[REBOL] Re: Hungarian Alphabet Sort (was Re: Collation sequence - proper and eff
From: gscottjones:mchsi at: 18-May-2002 6:51
From: "Geza Lakner MD"
> > In this case, the pattern has a bit more information:
> > a=á<b<c<cs<d<e=é<f<g<gy<h<i=í...<z<zs
> > where "a" can be told to sort the same as "a with acute", both of these
sort
> > before "b" ... and "zs" sorts after "z"
> Actually a<>á and e<>é ... more clearly a<á and e<é. In some relaxed
> situtations the equivalence could be stated but the Hungarian grammar
> is much more complex that I could be an "ex catedra" judge about it.

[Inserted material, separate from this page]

Crystal  Symmetry  Functional  Directionally averaged Drude plasma energy [eV]
Ba2BiCdO6  Fm-3m  r²SCAN, from the Fermi surface  2.76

Bi1 O6 Pb1 Pt1 (P312) by r2SCAN+rVV10 -> formation enthalpy -0.91 eV atom⁻¹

How do you like Carl's representation?
<snip>
> Back to these di-graphemes: they are important, fundamental parts of
> our language but personally I can live without sorting them correctly
> in a computer program. :-)
That was the final opinion of the Hungarian author (Péter Szigetvári) of the
website I was using as a reference. By the way, he offers a number of
format conversion tools that are Hungarian friendly. They are written in
Perl.
http://budling.nytud.hu/~szigetva/etcetera/Hungarian.html
I almost have the ISO-8859-2 character set (for central europe) mapped based
on a the various sort orders that we discussed earlier. (I just remembered
that I forgot Petr K's Czech "ch" -- darn!) If you would like to use Carl
R's nifty sorting parser, I can transform the various sorting orders into
patterns
for easy use (that was a very clever idea). What I do not have
is any authoritative resource that tells me the best order that covers "all"
the bases. My fear is that the letters with diacritics may sort differently
in the various languages covered by the ISO-8859-2 character set: Albanian,
Bosnian, Croatian, Czech, English, Finnish, Hungarian, Irish, German,
Polish, Romanian, Serbian (Latin transcription), Slovak, Slovenian, and
Sorbian (Lusatian). My master table can now handle any permutation, but it
is the actual orders that are so hard to come across.
Thanks for the feedback on the "multi-letter graphemes."
--Scott Jones